Work request 1. According to the text on author recognition, how many ancient Arabic travelers wrote the texts handled in the proposed research work?
Work request 2. Decide whether each of these statements agrees with the text on author recognition, answering yes or no and quoting the deciding words: (a) Authorship discrimination checks whether two different texts come from the same author. (b) The textual corpus is described in Sect. 2. (c) In text indexing and segmentation, each segment holds the contribution of a single author.

Reading text.
═══

Keywords

1 Introduction

As per definition, the task of author recognition can be divided into several fields:

  • authorship attribution (AA) or identification: consists in identifying the author(s) of a set of different texts;

  • authorship verification: consists in checking whether a piece of text is written or not by an author who claimed to be the writer;

  • authorship discrimination: consists in checking if two different texts are written by a same author or not [1];

  • plagiarism detection: in this research field we look for the sentences or paragraphs that are taken from another author [2];

  • text indexing and segmentation: which consists in segmenting the global text into homogeneous segments (each segment contains the contribution of only one author) by giving the name of the appropriate author for each text segment [3].

Although several works are reported for the English and Greek [4] languages, the authors have not found a lot of serious research works made with Arabic texts. That is why; they propose an overall research work of AA that handles several texts written by 10 ancient Arabic travelers who wrote several books describing their travels. A special Arabic corpus has been built by the authors of this paper in order to assess several features and classifiers. The paper is organized as follows: In Sect. 2, we quote some previous works related to AA. In Sect. 3, we describe our textual corpus. Section 4 defines the different classifiers and distances used during the experiments. Results are presented in the Sect. 5 and an overall conclusion is given.

═══

Excerpted data.
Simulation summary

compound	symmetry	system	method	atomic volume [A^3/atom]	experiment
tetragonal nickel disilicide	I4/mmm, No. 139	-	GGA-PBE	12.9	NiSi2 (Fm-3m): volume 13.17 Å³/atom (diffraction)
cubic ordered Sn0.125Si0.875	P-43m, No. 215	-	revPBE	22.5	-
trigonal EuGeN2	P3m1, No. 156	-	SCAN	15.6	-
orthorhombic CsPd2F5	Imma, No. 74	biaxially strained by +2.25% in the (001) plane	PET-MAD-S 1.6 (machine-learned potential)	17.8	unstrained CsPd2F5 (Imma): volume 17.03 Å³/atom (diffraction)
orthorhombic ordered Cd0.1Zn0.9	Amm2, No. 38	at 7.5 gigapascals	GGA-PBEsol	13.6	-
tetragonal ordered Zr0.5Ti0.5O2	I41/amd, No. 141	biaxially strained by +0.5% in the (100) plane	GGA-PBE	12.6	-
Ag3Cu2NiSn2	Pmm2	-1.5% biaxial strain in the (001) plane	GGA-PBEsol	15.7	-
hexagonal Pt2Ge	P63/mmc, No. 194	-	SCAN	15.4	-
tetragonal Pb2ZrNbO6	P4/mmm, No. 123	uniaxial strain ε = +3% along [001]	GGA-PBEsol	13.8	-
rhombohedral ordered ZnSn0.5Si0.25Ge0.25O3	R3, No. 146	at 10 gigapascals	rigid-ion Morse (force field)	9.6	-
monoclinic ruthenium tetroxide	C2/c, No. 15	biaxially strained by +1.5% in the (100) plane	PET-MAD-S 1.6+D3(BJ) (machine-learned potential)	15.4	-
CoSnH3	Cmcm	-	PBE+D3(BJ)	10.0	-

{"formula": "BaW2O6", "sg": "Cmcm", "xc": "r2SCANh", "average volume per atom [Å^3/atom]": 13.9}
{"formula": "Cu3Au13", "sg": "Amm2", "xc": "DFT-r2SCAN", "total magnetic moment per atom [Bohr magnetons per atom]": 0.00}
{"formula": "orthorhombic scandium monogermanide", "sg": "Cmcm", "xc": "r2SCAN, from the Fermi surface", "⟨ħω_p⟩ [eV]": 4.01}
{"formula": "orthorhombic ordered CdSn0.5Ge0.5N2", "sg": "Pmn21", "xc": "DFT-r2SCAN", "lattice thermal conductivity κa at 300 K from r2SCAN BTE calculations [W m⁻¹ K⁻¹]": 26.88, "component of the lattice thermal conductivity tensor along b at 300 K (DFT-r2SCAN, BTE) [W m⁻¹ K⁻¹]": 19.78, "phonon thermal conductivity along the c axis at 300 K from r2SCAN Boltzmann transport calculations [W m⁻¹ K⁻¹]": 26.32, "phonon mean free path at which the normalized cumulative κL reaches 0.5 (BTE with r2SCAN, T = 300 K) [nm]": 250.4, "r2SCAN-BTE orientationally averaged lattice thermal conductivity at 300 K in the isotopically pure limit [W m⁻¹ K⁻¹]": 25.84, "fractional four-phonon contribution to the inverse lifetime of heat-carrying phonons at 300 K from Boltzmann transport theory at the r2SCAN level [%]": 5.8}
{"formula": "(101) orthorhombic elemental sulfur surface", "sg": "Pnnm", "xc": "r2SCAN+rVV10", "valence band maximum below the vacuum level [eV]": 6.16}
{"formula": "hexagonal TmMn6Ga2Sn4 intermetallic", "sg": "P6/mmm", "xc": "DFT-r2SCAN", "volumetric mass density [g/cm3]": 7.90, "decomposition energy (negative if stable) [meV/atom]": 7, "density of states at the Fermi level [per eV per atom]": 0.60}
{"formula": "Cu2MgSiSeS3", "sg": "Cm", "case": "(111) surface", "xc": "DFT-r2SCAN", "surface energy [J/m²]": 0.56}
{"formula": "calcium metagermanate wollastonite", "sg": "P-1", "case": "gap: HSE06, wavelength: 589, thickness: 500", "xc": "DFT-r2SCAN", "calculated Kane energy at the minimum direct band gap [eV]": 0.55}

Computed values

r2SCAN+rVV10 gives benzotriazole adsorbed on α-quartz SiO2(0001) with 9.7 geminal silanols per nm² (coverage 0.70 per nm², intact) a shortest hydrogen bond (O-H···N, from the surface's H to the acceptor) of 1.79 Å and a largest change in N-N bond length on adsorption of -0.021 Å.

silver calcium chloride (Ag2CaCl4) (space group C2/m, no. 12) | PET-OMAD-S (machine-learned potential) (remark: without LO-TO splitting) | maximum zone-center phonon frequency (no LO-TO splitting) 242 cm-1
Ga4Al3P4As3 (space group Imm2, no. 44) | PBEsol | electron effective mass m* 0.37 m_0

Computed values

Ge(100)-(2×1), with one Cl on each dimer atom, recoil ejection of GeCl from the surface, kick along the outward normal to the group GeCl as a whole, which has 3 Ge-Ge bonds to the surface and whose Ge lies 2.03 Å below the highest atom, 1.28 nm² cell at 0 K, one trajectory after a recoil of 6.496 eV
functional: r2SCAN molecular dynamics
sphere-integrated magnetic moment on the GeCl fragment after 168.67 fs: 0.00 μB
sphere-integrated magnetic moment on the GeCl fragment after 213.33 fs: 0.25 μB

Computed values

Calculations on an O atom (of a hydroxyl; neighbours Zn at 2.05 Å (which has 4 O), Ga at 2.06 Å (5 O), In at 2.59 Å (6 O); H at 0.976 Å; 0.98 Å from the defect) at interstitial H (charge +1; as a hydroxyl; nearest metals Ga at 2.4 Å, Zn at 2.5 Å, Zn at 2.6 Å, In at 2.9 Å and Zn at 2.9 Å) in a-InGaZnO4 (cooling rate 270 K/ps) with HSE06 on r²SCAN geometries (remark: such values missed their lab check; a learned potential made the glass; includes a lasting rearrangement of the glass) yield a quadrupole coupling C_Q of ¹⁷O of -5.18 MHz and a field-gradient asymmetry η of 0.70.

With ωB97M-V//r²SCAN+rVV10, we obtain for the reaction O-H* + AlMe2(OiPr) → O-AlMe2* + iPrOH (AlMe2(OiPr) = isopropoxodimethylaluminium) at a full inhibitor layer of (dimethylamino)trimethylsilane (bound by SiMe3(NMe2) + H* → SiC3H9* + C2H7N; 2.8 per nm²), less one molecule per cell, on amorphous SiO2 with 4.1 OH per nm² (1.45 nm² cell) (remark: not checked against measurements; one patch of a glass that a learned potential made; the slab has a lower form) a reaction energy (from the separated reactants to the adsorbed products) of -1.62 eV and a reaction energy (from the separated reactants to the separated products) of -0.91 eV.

═══

Task result 1. 10

Task result 2.
(a) Yes: "consists in checking if two different texts are written by a same author or not"
(b) No: "In Sect. 3, we describe our textual corpus."
(c) Yes: "each segment contains the contribution of only one author"